My parents went to see Holly at Nottingham Palais when they were still courting (What a lovely term. Do people still 'court' each other, like deer?). True to form, Dad fell asleep. Only Dad could fall asleep at a rock 'n' roll gig. He was deeply uninterested in music and probably only took mater to keep her quiet. Dad did anything for a quiet life.

2 - Much as I loathe Wright, he does sometimes play some good records which you can tell he likes because you don't hear anyone else play them very often (see here). Yesterday he played Is it Like Today by World Party. Like XTC and The Auteurs/Luke Haines, I love everything I've heard by them but have never got round to buying the catalogue. The other thing is, what happened to World Party? I know they were mainly an ex-Waterboy called Karl Wallinger, but what's happened to him? Like Talk Talk's wonderful Mark Hollis, he seems to have disappeared without trace. Here's the other World Party songs I know and love (And I know She's the One but only because the fat dancer from Take That covered it. Wasn't Guy Chambers in the World Party orbit at some point?).











While looking for those videos, I found this. I used to love it and haven't heard it for probably the best part of twenty years. Now tell me that You Tube isn't the internet's finest hour.

9 comments:

Mondo said...

World Party were one of those band's early 90s Q used to rave about - I only picked up a couple of CD singles but both are belters

Give It All Away

Way Down Now

Did you ever hear Enuff Z'Nuff almost like hippy indie goes heavy metal - got guitar squeals 'n' everything?

Bright Ambassador said...

Enuff Z'Nuff were one of those bands that always got loads of coverage in Kerrang/RAW etc but who completely passed me by. Rather like Balaam and the Angel.

Mondo said...

Or New Model Army for me..did you ever get Metal Hammer? What a random mag' and always a Doro Pesch feature

The Cat said...

Steve Wright gets on my tits because, as I've ranted elsewhere, he and his team make so many factual errors. I'm a pedant and proud of it.

Having said that he does champion people like Colin McIntyre and it's good to hear different stuff on the old crystal set. Hell, Wogan has played the last two Attic Lights singles.

World Party - great singles.

New Model Army? They didn't tour, they just got moved on. I'm here all week.

Bright Ambassador said...

PM - Yeah, I used to have Metal Hammer, which I think was monthly.
There are a couple of reasons for the championing by them of Doro. 1 - It was a British edition of a German mag so they used to get German stories in and translate them (hence their undying devotion to German second-league thrashers like Helloween, Kreator, Destruction etc). 2 - The metal press, in those days, was obsessed with finding lady metal stars for pin-ups. You had Doro, Lita Ford, a woman from your neck of the woods called Lisa Dominique (who I'm pretty sure used to do photoshoots bordering on soft porn) and The Great Kat. Actually scratch The Great Kat (b-dum pssh), she was like a female Yngwie J Malmsteen with triple the attitude (which is off-the-scale attitude). And she wasn't sexy.

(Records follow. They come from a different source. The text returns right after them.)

Compound & Space group & System & Functional & Remark & Result \\
\hline
monoclinic Sr$_2$ScSbO$_6$ & - & Co atom occupying a Sc lattice site (Co$_{\mathrm{Sc}}$) & r²SCAN with HSE06 band edges & further charges may be stable & (0/-1) level relative to the valence band maximum 2.28 eV; (0/-1) level's depth below the conduction band minimum 3.42 eV; (-1/-2) level relative to the valence band maximum 4.95 eV; (-1/-2) level's depth below the conduction band minimum 0.75 eV \\
AgInCr$_4$Se$_8$ & F$\bar{4}$3m, #216 & (110) face, terminated by a half layer of Se, with AgInCr$_2$Se$_4$ beneath, from the bulk band edges & hybrid DFT (HSE06) & - & electron affinity (EA) 5.2 eV \\
strontium fluoroapatite & P6$_3$/m, #176 & neutral vacancy on the Sr sublattice (V$_{\mathrm{Sr}}$), 4f (1/3, 2/3, z) with z = -0.0, Sr-rich chemical potentials & DFT (r2SCAN) & - & ΔE$_f$ without atomic relaxation 11.82 eV; change in net magnetic moment 2 μ_B \\
Sc3AlO & Pm-3m & (100) surface, ending in ScAl over Sc2O & DFT (r2SCAN) & - & E$_{vac}$ − E$_F$ 3.2 eV \\
ScRh$_3$Si$_7$ & R$\bar{3}$c, #167 & (10$\bar{1}$1) face, Si-terminated, with RhSi and Si beneath & DFT (r2SCAN) & - & E$_{vac}$ − E$_F$ 4.5 eV \\
InGaZnO4 & P2/m & Ga on Zn's site next to a vacancy of Zn, an ordered alloy & hybrid DFT (HSE06) & the host may rearrange around Ga_Zn–v_Zn(+2); a lower state of Ga_Zn–v_Zn(+2) may be missing & metastable (+2/+1) level relative to the valence band maximum 1.02 eV; metastable (+2/+1) level's depth below the conduction band minimum 1.96 eV \\
CsCl-type caesium bromide & - & Cs diffusion via vacancies, q=-1 & hybrid DFT (HSE06) & not checked against measurements & activation energy for one nearest-neighbor hop (4.33 Å) 0.33 eV \\
skutterudite Co$_2$Ge$_3$S$_3$ & - & (01$\bar{1}$2) face, Ge$_2$S$_2$-terminated, with Co$_2$GeS beneath, from the bulk band edges & DFT (r2SCAN) & - & electron affinity (EA) 4.1 eV \\
MgTi$_2$O$_2$(PO$_4$)$_2$ & P2$_1$/c, #14 & (100) face, terminated by a half layer of Mg, with O beneath, from the bulk band edges & hybrid DFT (HSE06) & - & electron affinity (EA) 4.4 eV \\
barium cadmium tantalate & P$\bar{3}$m1, #164 & (01$\bar{1}$2) face, terminated by a half layer of O, with BaTa beneath, from the bulk band edges & DFT (r2SCAN) & - & ionization energy 5.8 eV \\
LiMg$_2$InSe$_4$ & Pmn2$_1$, #31 & Zn atom occupying an In lattice site (Zn$_{\mathrm{In}}$) & r²SCAN+rVV10 with HSE06 band edges & further charges may be stable & (0/-1) level relative to the valence band maximum 0.91 eV; (0/-1) level's depth below the conduction band minimum 2.20 eV \\
La$_2$AgF$_8$ & C2/m, #12 & (010) face, F-terminated, with La beneath, from the bulk band edges & DFT (r2SCAN) & - & ionization energy 7.1 eV \\
Zr(S$_{1-x}$O$_x$)$_2$ (x = 0.128) & P$\bar{3}$m1, #164 & random alloy & r²SCAN+rVV10 & - & E$_f$ -2.0 eV atom⁻¹ \\
Sc3Rh4Cu & R-3m & (10-11) surface, ending in half a plane of Cu over Rh & DFT (r2SCAN) & - & change in distance of the outermost Cu atoms from the slab midplane on relaxation -0.25 Å \\
hexagonal germanium(IV) oxide & - & vacancy–Si complex (V$_{\mathrm{Ge}}$–Si$_{\mathrm{Ge}}$) & hybrid DFT (HSE06) & Si_Ge–v_Ge(0) has rearranged away from the named sites; the host may rearrange around Si_Ge–v_Ge(0); Si_Ge–v_Ge can rearrange into a lower defect; shallow levels aren't counted & highest thermodynamically stable charge state 0 e \\
La$_3$Y$_2$Mg$_3$ & Immm, #71 & (011) face, terminated by a half layer of Mg, with La and Y beneath & DFT (r2SCAN) & - & E$_{vac}$ − E$_F$ 3.1 eV \\
Hf$_2$TeS$_6$ & C2/m, #12 & vacancy on the Te sublattice (V$_{\mathrm{Te}}$), in the growth limit that most favours this defect & r²SCAN+rVV10 with HSE06 band edges & - & formation energy at the VBM for charge state -4 5.64 eV \\
MgCN2 & P63/mmc & interstitial N, in the growth that favours it most & r²SCAN with HSE06 band edges & - & formation energy at the VBM for charge state +1 4.82 eV; formation energy at the VBM for charge state 0 5.41 eV; formation energy at the VBM for charge state -1 7.87 eV; formation energy at the VBM for charge state -2 11.90 eV; formation energy at the VBM for charge state -3 16.07 eV \\
spinel CuFeCr$_4$S$_8$ & - & (110) face, terminated by a half layer of Cr$_2$S$_4$, with CuFeCr$_2$S$_4$ beneath & DFT (r2SCAN) & - & mean of the two principal surface stresses (tension positive) 0.0 N/m \\
La$_3$CuGeSe$_7$ & P6$_3$, #173 & H interstitial (H$_{\mathrm{i}}$), in the growth limit that most favours this defect & r²SCAN+rVV10 with HSE06 band edges & further charges may be stable & formation energy at the VBM for charge state +1 0.81 eV; formation energy at the VBM for charge state -1 2.89 eV \\
diarsenic triselenide & Pnma, #62 & Se antisite on the As site (Se$_{\mathrm{As}}$), 4c site (0.37, 0.25, 0.96), most favorable growth conditions for this defect & r²SCAN+rVV10 with HSE06 band edges & The perfect crystal gains by a distortion that a defect or a carrier set off in another calculation, so it is probably unstable at 0 K, and these numbers are for the undistorted form & formation energy at the VBM for charge state +1 0.32 eV; formation energy at the VBM for charge state 0 1.21 eV; formation energy at the VBM for charge state -1 1.74 eV \\
Na8Ga2O7 & P21/c & interstitial Ga & hybrid DFT (HSE06) & further charges may be stable & (+3/+1) level relative to the valence band maximum 2.70 eV; (+3/+1) level's depth below the conduction band minimum 1.28 eV; (+1/0) level relative to the valence band maximum 3.90 eV; (+1/0) level's depth below the conduction band minimum 0.07 eV \\
La2GaN3 & C2/c & Zr on La's site, site 8f at 0.24 0.21 0.85 & DD-RSH-CAM & further charges may be stable & (+1/0) level relative to the valence band maximum 2.55 eV; (+1/0) level's depth below the conduction band minimum 0.17 eV \\
Ge$_4$Se$_3$S & P$\bar{1}$, #2 & Hf atom occupying a Ge lattice site (Hf$_{\mathrm{Ge}}$), 2i site at (0.24, 0.62, 0.62) & hybrid DFT (HSE06) & further charges may be stable & (+2/+1) level relative to the valence band maximum 0.81 eV; (+2/+1) level's depth below the conduction band minimum 0.65 eV \\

Computed values

compound  symmetry  case  method  remark  result
Ir₂Al₈Ge  C2/m  -  r2SCAN+SOC  -  average DOS within approximately ±0.4 eV of the Fermi level 0.227 states/eV per atom
TiRuO3  P21/m  (100) surface, 10.4 Å film  DFT (r2SCAN)  -  E_surf 1.49 J m⁻²
In₆PAs₅  R3  -  DFT (r2SCAN)  -  formation enthalpy -0.38 eV/atom
MnCoGe  Pnma  (010) surface plane, film 5.6 angstroms in thickness  hybrid DFT (HSE06)  -  computed electronic band gap 0.00 eV
ScAgZn₂  Fm3̄m  -  DFT (PBEsol)  -  average DOS within approximately ±0.4 eV of the Fermi level 0.370 states/eV per atom
A15 V3Ge  Pm-3n  -  hybrid DFT (HSE06)  -  average DOS within approximately ±0.4 eV of the Fermi level 0.881 states/eV per atom
La₃NiCu₃  C2/m  (100) surface plane, film 10.0 angstroms in thickness  DFT (PBEsol)  -  WF 3.16 eV
MgPt₄Ni₄  I4/mmm  -  DFT (r2SCAN)  doubtful  bulk modulus 194 GPa
TiSe3  P21/m  -  rev-vdW-DF2  -  formation enthalpy -0.86 eV/atom
La₂YNi₂B₂N₃  I4/mmm  O_{N} (next to 1 B), substituted fraction x = 1/15  DFT-LDA  doubtful: it includes the strain energy of another functional's geometry  ΔE_sub -2.03 eV
Rh₅Cu  P4/mmm  (101) surface plane, film 7.8 angstroms in thickness  DFT (PBEsol)  -  average DOS within approximately ±0.2 eV of the Fermi level 1.560 states/eV per atom
Cs₂NH₅  Cm  (010) surface plane, film 10.9 angstroms in thickness  PET-MAD-S 1.6+D3(BJ) (machine-learned potential)  -  E_surf 0.20 J m⁻²
GaAlNP  Pmc21  (110) surface, 12.1 Å film  hybrid DFT (HSE06)  -  computed electronic band gap 2.02 eV
HfCo8  I4/mmm  Ir substituting for Co (next to 10 Co and 2 Hf), 1 in 24  BEEF-vdW  -  average DOS within approximately ±0.4 eV of the Fermi level 1.065 states/eV per atom; spin polarisation near the Fermi level -62.80 %; total spin magnetic moment of the cell 32.59 μB; maximum atom-resolved spin moment 1.521 μB
WPd₄  R3̄m  (101̄1) surface plane, film 9.5 angstroms in thickness  r2SCAN+SOC  -  WF 4.70 eV
Cs₂MgH₄  I4/mmm  neutral V_{H} (6-fold site), 63-atom supercell  DFT (r2SCAN)  -  computed widest DOS gap near the Fermi level EF 2.205 eV; computed E_gap (HOMO-LUMO) 0.844 eV
HfNb₂N  P4/nmm  (100) surface plane, film 6.5 angstroms in thickness  DFT (PBEsol)  -  WF 3.67 eV
Nb₅Ge  Cmmm  (010) surface plane, film 13.5 angstroms in thickness  vdW-DF3-opt1  -  average DOS within approximately ±0.2 eV of the Fermi level 1.142 states/eV per atom
Zr2Cu  I4/mmm  (110) surface, 4.5 Å film  DFT (PBEsol)  -  E_surf 1.85 J m⁻²
Au8Ga3Sn2  C2/m  (100) surface, 20.0 Å film  DFT (PBEsol)  -  WF 4.58 eV
CaNi₄AsP₂  P4/mmm  neutral V_{P}, 32-atom cell, μi = μi(pure element)  DFT (PBEsol)  -  defect formation enthalpy ΔHf 3.06 eV
Cs₂PdTeO₆  P3̄m1  (112̄0) surface plane, film 12.8 angstroms in thickness  hybrid DFT (HSE06)  -  average distance from each atom to its closest neighbor 2.172 Å; geometric slab thickness excluding atomic radii 11.92 Å; shortest interatomic distance 1.916 Å
AgNCO  P2₁/m  Se_{C}, substituted fraction x = 1/8  DFT (r2SCAN)  doubtful: it includes the strain energy of another functional's geometry  ΔE_sub 2.75 eV
VRu2Zn  P4/mmm  -  DFT (PBEsol)  -  bulk modulus 242 GPa
Li₂TiN₂  P3̄m1  neutral V_{Ti}, 45-atom supercell  DFT (r2SCAN)  -  average nearest-neighbor outward relaxation at the defect site 0.129 Å; maximum atomic displacement in the host lattice 0.150 Å
ordered Hf₀.₄Zr₀.₆N  I4/mmm  (001) surface plane, film 11.3 angstroms in thickness  vdW-DF2  -  average DOS within approximately ±0.2 eV of the Fermi level 0.388 states/eV per atom
V₂MnPd₆  C2/m  (001) surface plane, film 7.7 angstroms in thickness  TM  -  WF 4.58 eV
BaMgSi  Pnma  -  GW (G0W0@r2SCAN)  -  computed electronic band gap 0.43 eV
La₆PtSe₅  C2/m  (010) surface plane, film 6.4 angstroms in thickness  hybrid DFT (HSE06)  -  computed direct band gap 0.380 eV
ZrNb₂CN₂  P3̄m1  (101̄0) surface plane, film 8.2 angstroms in thickness  TM  -  average DOS within approximately ±0.2 eV of the Fermi level 0.352 states/eV per atom
Sc₂GeSe₄  R3m  S_{Se} (site 1 of 4), substituted fraction x = 1/16  revM11  -  computed widest DOS gap near the Fermi level EF 4.690 eV; computed E_gap (HOMO-LUMO) 4.690 eV
Cu₂O  P4₃2₁2  (100) surface plane, film 3.7 angstroms in thickness  DFT (PBEsol)  doubtful: a label or description may not fit the structure that was computed  average DOS within approximately ±0.2 eV of the Fermi level 0.536 states/eV per atom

Metal Hammer then was edited by a guy called Chris Welch. He was a heavy rock writer for Melody Maker in the late 60s when Jimi Hendrix, The Who, Led Zeppelin and Cream were tearing it up. He interviewed and toured with all that lot.

It's still on sale, now run by Future Publications who publish Classic Rock. Classic Rock owes something to Metal Hammer in that they are/were both pretty poorly designed and layed-out.

Have I bored you enough with my knowledge of the heavy rock press now? I'm boring myself here...

Mondo said...

Ok next question - what was the name of where the two ginger metal twins (girls) - with their denim's temptingly undone, Gypsy Cream or summat!

Bright Ambassador said...

Sorry, I'm stumped on that one. I know Nelson, Ricky Nelson's twin sons who used to do limp-wristed rock for the lay-deez. Kerrang! used to call them the Timotei Twins due to their lustrous blonde tresses.

Unknown said...

Karl Wallinger had a stroke which interrupted his career somewhat - for a few years i think. however he returned to the touring circuit a couple of years ago. Don't know about recording new stuff. i saw WP here in Australia last year and they were on form.

Bright Ambassador said...

Thank you, sir. I didn't know about the stroke but I'm glad he's on the mend.